McGhie, as insurer of title on the sale, counters that the court should look to the "quality" of the transaction to determine whether the property was ever in Westex' possession for tax liability purposes. They claim that where the property was in Westex' actual possession momentarily (that is, where the sale was merely a paper transaction that accomplished virtually simultaneously the transfer from McGillis to Gramercy via Westex and P.W.I.), Westex was never its true owner, and therefore, the United States is barred from initiating a foreclosure action against the property. For the proposition that Westex was merely an "agent" in the transaction and did not have the quality of interest in the property, e.g., the beneficial ownership, sufficient to subject it to the tax lien, McGhie relies on two cases, both of which are distinguishable from the instant suit. United States v. Fontana, 528 F. Supp. 137 (S.D.N.Y. 1981) held that a party who is merely a "constructive trustee" (or "agent" as McGhie claims here) is not an owner for tax lien purposes. However, a constructive trust is only created "where the title to the property is acquired by one person under such circumstances that he is under a duty to surrender it." Id. at 146. (Emphasis added). Fontana dealt with parties who were truly conduits for the property, that is, their sole participation in the land transaction involved its conveyance. Their roles were similar to that of an escrow agent who possesses no interest in the property and has a duty to give up monies on the completion of a transaction.
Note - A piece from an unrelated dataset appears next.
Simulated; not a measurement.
{"formula": "C10H7BrClNO", "space_group": "P-1", "property": "relaxed structure and formation energy", "method": {"name": "r²SCAN+rVV10", "program": "dft", "known_error": "On molecular and organic crystals with hydrogen in our tests, none with a Hubbard U, it put 14 formation energies 0.1 eV per atom below their measured enthalpies, and made volumes 5% too small, on average. Its competing phases and elements may have used any of our builds. Put on one zero, their energies agreed within 0.13 meV per atom in nine of ten, but about one magnetic run in fifty ended in another state."}, "notes": ["The hull is built from a list of measured and predicted phases of these elements, in the same method. Most of those were relaxed by a learned potential and then loosely by DFT, which in a few left the potential's cell as it was.", "The formation energy leaves out zero-point energy, which matters with so much hydrogen.", "The cohesive energy is relative to free atoms, and not to free molecules.", "An organic compound can lie far above the hull and still keep, since its bonds change only over high barriers.", "The groups are judged by their atoms' distances, and leave out bonds to metals.", "A label such as C1 counts that element's sites, in the structure's order.", "The formation energy is relative to graphite, H₂ molecules, O₂ molecules, N₂ molecules, solid Br₂ and Cl₂ molecules.", "Our list of phases has no other structure of this formula, so none was compared.", "In a crystal of molecules, the gap in r²SCAN+rVV10 was typically 35 to 45% narrower than by G₀W₀ in our tests."], "structure": {"cell": {"a": 5.487, "b": 7.25, "c": 12.217, "alpha": 89.72, "beta": 98.19, "gamma": 99.35}, "sites": [["C", "2i", 0.016, 0.2398, 0.0294], ["C", "2i", 0.0591, 0.142, 0.2194], ["C", "2i", 0.0855, 0.8555, 0.8833], ["C", "2i", 0.1335, 0.7587, 0.078], ["C", "2i", 0.1559, 0.6082, 0.355], ["C", "2i", 0.2093, 0.693, 0.2516], ["C", "2i", 0.2628, 0.332, 0.0462], ["C", "2i", 0.3052, 0.2334, 0.2338], ["C", "2i", 0.408, 0.3301, 0.1485], ["C", "2i", 0.4182, 0.7892, 0.2169], ["H", "2i", 0.0155, 0.932, 0.7123], ["H", "2i", 0.0367, 0.4724, 0.3446], ["H", "2i", 0.2759, 0.9298, 0.8977], ["H", "2i", 0.3262, 0.6008, 0.411], ["H", "2i", 0.3414, 0.4018, 0.978], ["H", "2i", 0.3997, 0.1719, 0.7352], ["H", "2i", 0.4, 0.5997, 0.8378], ["O", "2i", 0.0239, 0.6733, 0.1623], ["N", "2i", 0.3682, 0.8293, 0.1071], ["Br", "2i", 0.0365, 0.2426, 0.5597], ["Cl", "2i", 0.4939, 0.2236, 0.3598]], "relaxed_in": "r²SCAN+rVV10", "before_relaxation": {"source": "a measured one from the Crystallography Open Database", "space_group": "P-1", "cell": {"a": 5.74, "b": 7.569, "c": 12.262, "alpha": 91.07, "beta": 99.01, "gamma": 102.44}, "sites": [["C", "2i", 0.0128, 0.2398, 0.0255], ["C", "2i", 0.0505, 0.1489, 0.2129], ["C", "2i", 0.0891, 0.8492, 0.8895], ["C", "2i", 0.1345, 0.7581, 0.0822], ["C", "2i", 0.1445, 0.6136, 0.3555], ["C", "2i", 0.2057, 0.6946, 0.2536], ["C", "2i", 0.2547, 0.3254, 0.0442], ["C", "2i", 0.2914, 0.2357, 0.2288], ["C", "2i", 0.3956, 0.3237, 0.1466], ["C", "2i", 0.4094, 0.7834, 0.2217], ["H", "2i", 0.017, 0.9101, 0.7299], ["H", "2i", 0.0419, 0.4937, 0.3373], ["H", "2i", 0.2517, 0.9077, 0.9016], ["H", "2i", 0.2917, 0.5999, 0.4021], ["H", "2i", 0.3237, 0.3848, 0.9874], ["H", "2i", 0.4399, 0.1868, 0.7334], ["H", "2i", 0.4417, 0.6184, 0.8409], ["O", "2i", 0.0233, 0.676, 0.1642], ["N", "2i", 0.3629, 0.8247, 0.1117], ["Br", "2i", 0.0223, 0.2422, 0.5615], ["Cl", "2i", 0.472, 0.2308, 0.3566]]}}, "values": {"formation_energy_eV_per_atom": -0.088, "energy_above_hull_meV_per_atom": 314, "cohesive_energy_eV_per_atom": 5.03, "band_gap_eV": 2.77, "gap_is_direct": false, "least_direct_gap_eV": 2.79, "density_g_per_cm3": 1.91, "volume_Å3_per_atom": 11.3, "magnetic_order": "none", "covalent_groups_of_non_metals_per_formula_unit": {"C10H7BrClNO": 1}, "dimensions_of_bonding": 0, "is_polar": false, "nearest_neighbours_Å": {"C–H": 1.08, "C–N": 1.31, "C–C": 1.36, "C–O": 1.36, "C–Cl": 1.74, "C–Br": 2.02}, "neighbours": {"C1": "3 C (2 at 1.40 and 1 at 1.45 Å)", "C2, C3, C7 and C9": "1 H at 1.08 to 1.09 Å and 2 C at 1.38 to 1.40 Å (C–C–C 119 to 121°)", "C4": "1 N at 1.31 Å, 1 O at 1.36 Å and 1 C at 1.45 Å", "C5": "2 H at 1.09 Å (111° apart), 1 C at 1.45 Å and 1 Br at 2.02 Å (C–C–Br 113°)", "C6": "2 C at 1.36 and 1.45 Å and 1 O at 1.37 Å", "C8": "2 C at 1.39 Å (122° apart) and 1 Cl at 1.74 Å", "C10": "1 H at 1.08 Å, 1 C at 1.36 Å and 1 N at 1.37 Å (C–C–N 110°)", "H1, H2, H3, H4, H5, H6 and H7": "1 C at 1.08 to 1.09 Å", "O": "2 C at 1.36 and 1.37 Å (105° apart)", "N": "2 C at 1.31 and 1.37 Å (105° apart)", "Br": "1 C at 2.02 Å", "Cl": "1 C at 1.74 Å"}, "lowest_mixture_of_other_formulas": [{"formula": "C", "share_of_atoms": 0.476}, {"formula": "NH4Br", "space_group": "P-43m", "share_of_atoms": 0.286, "formation_energy_eV_per_atom": -0.6, "structure_is_from": "the Materials Project"}, {"formula": "(H3O)Cl", "space_group": "R3m", "share_of_atoms": 0.238, "formation_energy_eV_per_atom": -0.969, "structure_is_from": "the Materials Project"}], "energy_above_that_mixture_meV_per_atom": 314}, "measured": ["Measured at 291 K: a = 5.740 Å, b = 7.569 Å, c = 12.262 Å, α = 91.07°, β = 99.01° and γ = 102.44° (Zhou et al., Organic letters, 2012; COD 1508623). The relaxed volume is 7.5% smaller. In the measured cell, the relaxed fractional coordinates put every atom but H within 0.15 Å of its measured place, and every H within 0.28 Å. A measured place of H is often rough, above all where it was found with X-rays, which hardly see H and put it too near the atom that it is bonded to.", "Measured: volume 12.22 Å³/atom (291 K, diffraction)."], "notes_on_the_results": {"notes": ["DFT reaches this structure both by itself and after a learned potential has taken the relaxation's first steps. No distortion of lower symmetry was looked for, except any that an order of spins or orbitals brings, so the crystal may be unstable against one.", "Its volume ends 8% smaller than in the measured structure from which it began. The calculation leaves out thermal and zero-point expansion.", "The strongest bonds, judged by their lengths, form separate C₁₀H₇ONBrCl groups, and the shortest contact between those is H–H at 2.07 Å. Between atoms other than H it is C–C at 3.28 Å.", "No moments survive from a start with parallel spins.", "The band gap is indirect, from a point near k = (−0.5, 0.08, 0.22) to a point near k = (0.47, −0.42, 0.22). The least direct gap lies at the zone-boundary point k = (0.5, −0.5, 0). Here k is in the reciprocal axes of the conventional cell."]}, "run_times": {"relaxation_and_ground_state": ["The learned potential PET-MAD, first guess at the structure, which DFT may not use (42 atoms): 32 s on 4 vCPUs (AMD EPYC).", "r²SCAN+rVV10 single point, 2 runs (42 atoms, 18 k-points, spin-polarised): 10 to 11 s each on 16 vCPUs (AMD EPYC).", "r²SCAN+rVV10 relaxation, 5 runs (42 atoms): from 8 s (24 k-points, 2 steps) to 29 s (18 k-points, 13 steps) on 16 vCPUs (AMD EPYC), summing to 92 s.", "r²SCAN+rVV10 single point with band energies, 3 runs (42 atoms, 24 k-points): from 8 s (bands at 15 k-points) to 27 s (bands at 114 k-points) on 16 vCPUs (AMD EPYC), summing to 47 s.", "Together these used 45 vCPU-minutes."]}}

The court is unpersuaded by McGhie's argument that the mere fact Westex did not possess the assets to purchase the property outright demonstrates Westex had no beneficial interest in the property sufficient to subject that interest to the tax lien.

Fontana also held the court must look to state laws governing ownership to determine whether a tax lien attached to the property at issue because the lien can only attach to property the taxpayer owns. However, the court need not reach the state law question in this case because it rejects application of the "constructive trustee" theory to the instant facts.

Similarly, Hobson v. United States of America, 168 F. Supp. 117 (E.D.Mich.N.D. 1958) centered on parties who were archetypical agents for purchasers of property in that Hobsons received money from the buyers, transferred the money to the sellers, then received title to the property and transferred it to the buyers. The buyers paid the Hobsons to secure title to property, and that was the Hobsons' sole function. They, too, were under a duty to surrender title to the buyers.

In this case, before the first tax lien was filed, Westex owned the property, sold it to McGillis, then leased it back with the exclusive option to buy. Clearly, Westex was neither an agent nor a trustee because it had no duty to surrender the property; it merely exercised an option to buy and transfer property in which it held an interest. That choice to buy and transfer the truckstop property rested solely with Westex because the option was exclusive, and McGillis refused to sell the property to any other party. Thus, the court finds Westex possessed ownership of the truckstop property, for lien-attachment purposes, the moment it exercised its option to buy.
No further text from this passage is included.